Since 2013’s Sky Burial there’s been a subtle shift of tectonic (sonic) plates, as the band’s deep progressive sludge moved into howling death metal territory. The reflective anomaly of The Cavern EP notwithstanding, this shift to darker waters feels like it’s reached its apex on Sulphur English. The album takes the churn and turmoil of Paradise Gallows and finds new corners to explore, often with punishing intent. And “punishing” is the best way to describe the incredible rhythm on display courtesy of T.J. Childers on drums. Amidst the maelstrom of guitars and howling vocals it’s his drumming that consistently comes to the forefront, leading the band through the torrent of riffs the album throws at you over the course of its hour plus run-time.

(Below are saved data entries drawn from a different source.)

B 5.663 0.648 14.373
B 2.749 4.413 14.582
B 5.558 8.134 14.644
B 4.814 2.196 14.833
B 1.01 2.145 14.934
B 5.561 5.229 14.859
B 4.033 7.723 15.551
B 6.988 7.675 15.637
C 2.681 8.591 15.592
B 4.059 5.913 15.664
B 6.971 5.877 15.793
C 2.712 4.988 15.926
B 5.106 0.939 15.977
B 2.123 2.147 16.392
B 3.992 2.173 16.351
B 5.481 8.314 16.426
B 5.481 5.49 16.589
B 2.826 3.609 16.822
B 2.947 0.796 17.035
B 4.513 6.874 17.052
B 6.294 6.884 17.121
Al 4.893 3.994 17.693
Al 5.167 1.589 18.14
N 3.731 6.902 18.449
N 3.132 3.866 18.452
Al 2.037 2.198 18.585
Al 2.389 5.55 18.599
N 6.695 6.935 18.621
N 3.599 0.67 18.672
Al 5.1 8.289 18.743
N 0.841 0.497 18.829
N 6.041 3.14 18.803
Al 8.019 8.23 18.811
Ti 6.344 3.651 20.647
Ti 3.593 3.699 20.705
N 2.202 5.202 20.72
Ti 6.437 6.661 20.74
Ti 3.633 0.706 20.8
N 2.186 2.184 20.806
Ti 3.698 6.68 20.817
N 5.059 8.225 20.826
N 7.868 8.213 20.837
Ti 0.784 0.678 20.852
N 5.028 5.173 20.89
N 4.986 2.152 21.02
N 0.805 0.627 22.927
N 3.599 0.633 22.907
Al 2.189 2.201 22.871
Al 5.01 2.18 22.923
N 3.577 3.699 22.874
N 6.439 3.686 22.897
Al 2.191 5.178 22.866
Al 5.031 5.165 22.878
N 3.618 6.701 22.887
N 6.454 6.7 22.877
Al 5.045 8.221 22.881
Al 7.849 8.205 22.868
Ti 0.789 0.645 24.984
Ti 3.611 0.645 24.984
N 2.2 2.16 24.984
N 5.022 2.16 24.984
Ti 3.611 3.675 24.984
Ti 6.433 3.675 24.984
N 2.2 5.189 24.984
N 5.022 5.189 24.984
Ti 3.611 6.704 24.984
Ti 6.433 6.704 24.984
N 5.022 8.218 24.984
N 7.844 8.218 24.984
N 0.788 0.645 27.059
N 3.61 0.645 27.059
Al 2.2 2.16 27.06
Al 5.022 2.16 27.06
N 3.61 3.674 27.059
N 6.432 3.674 27.059
Al 2.2 5.189 27.06
Al 5.022 5.189 27.06
N 3.61 6.703 27.059
N 6.432 6.703 27.059
Al 5.022 8.218 27.06
Al 7.844 8.218 27.06
Ti 0.784 0.645 29.064
Ti 3.606 0.645 29.064
N 2.195 2.16 29.11
N 5.017 2.16 29.11
Ti 3.606 3.674 29.064
Ti 6.428 3.674 29.064
N 2.195 5.189 29.11
N 5.017 5.189 29.11
Ti 3.606 6.703 29.064
Ti 6.428 6.703 29.064
N 5.017 8.218 29.11
N 7.839 8.218 29.11

The strained slab of P4/mmm TiAlN2(001) [rock salt (100)] alone (18 Al, 36 N and 18 Ti atoms), relaxed in r2SCAN+rVV10:
72
Lattice="5.6441 0 0 2.822 9.0871 0 0 0 24" pbc="T T F"
N 0.784 0.668 6.742
N 3.606 0.668 6.742
N 3.606 3.697 6.742
N 6.428 3.697 6.742
N 3.606 6.726 6.742
N 6.428 6.726 6.742
Al 2.195 2.183 6.851
Al 5.017 2.183 6.851
Al 2.195 5.212 6.851
Al 5.017 5.212 6.851
Al 5.017 8.241 6.851
Al 7.839 8.241 6.851
Ti 0.784 0.668 8.902
Ti 3.606 0.668 8.902
N 2.195 2.183 8.9
N 5.017 2.183 8.9
Ti 3.606 3.697 8.902
Ti 6.428 3.697 8.902
N 2.195 5.212 8.9
N 5.017 5.212 8.9
Ti 3.606 6.726 8.902
Ti 6.428 6.726 8.902
N 5.017 8.241 8.9
N 7.839 8.241 8.9
N 0.784 0.668 11.002
N 3.606 0.668 11.002
Al 2.195 2.183 10.995
Al 5.017 2.183 10.995
N 3.606 3.697 11.002
N 6.428 3.697 11.002
Al 2.195 5.212 10.995
Al 5.017 5.212 10.995
N 3.606 6.726 11.002
N 6.428 6.726 11.002
Al 5.017 8.241 10.995
Al 7.839 8.241 10.995
Ti 0.784 0.668 13.091
Ti 3.606 0.668 13.091
N 2.195 2.183 13.091
N 5.017 2.183 13.091
Ti 3.606 3.697 13.091
Ti 6.428 3.697 13.091
N 2.195 5.212 13.091
N 5.017 5.212 13.091
Ti 3.606 6.726 13.091
Ti 6.428 6.726 13.091
N 5.017 8.241 13.091
N 7.839 8.241 13.091
N 0.783 0.668 15.167
N 3.605 0.668 15.167
Al 2.195 2.183 15.168
Al 5.017 2.183 15.168
N 3.605 3.697 15.167
N 6.427 3.697 15.167
Al 2.195 5.212 15.168
Al 5.017 5.212 15.168
N 3.605 6.726 15.167
N 6.427 6.726 15.167
Al 5.017 8.241 15.168
Al 7.839 8.241 15.168
Ti 0.779 0.668 17.171
Ti 3.601 0.668 17.171
N 2.19 2.183 17.217
N 5.012 2.183 17.217
Ti 3.601 3.697 17.171
Ti 6.423 3.697 17.171
N 2.19 5.212 17.217
N 5.012 5.212 17.217
Ti 3.601 6.726 17.171
Ti 6.423 6.726 17.171
N 5.012 8.241 17.217
N 7.834 8.241 17.217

But there are plenty of dynamics afoot too. After the bludgeoning of intro “Bumgardner” and opener “A Waxen Sea” things really move into an interesting place with “Citadel.” The song proudly carries the Neurosis flag with its doom crunch, marching forward to a hazed half-time stomp anchored to the filthy ground with Mike Paparo’s roar before shattering into frenzied solos. It’s a devastating track, emphasizing just how fluent Inter Arma can be in a compact six and a half minutes.
I say “compact” because segues aside that’s the shortest track on Sulphur English. When the band spread their wings on longer epics like the closing title track and late album highlight “The Atavist’s Meridian” things take on mythic proportions. Again grounded and highlighted by Childers’s drumming, the song rolls along on an oceanic current, allowing the guitars to carry over the various movements the songs go through.
I’m sure we can differ in what constitutes heaviness in music. But there’s no contention when it comes to the weight Inter Arma brings to bear on Sulphur English. This is deep, dark, heavy music made with passion and fury, echoing the pain and anguish that comes with the truly heavy. As such it stands as the band’s best output to date, and a high bar to meet for anyone else trying take the crown in 2019.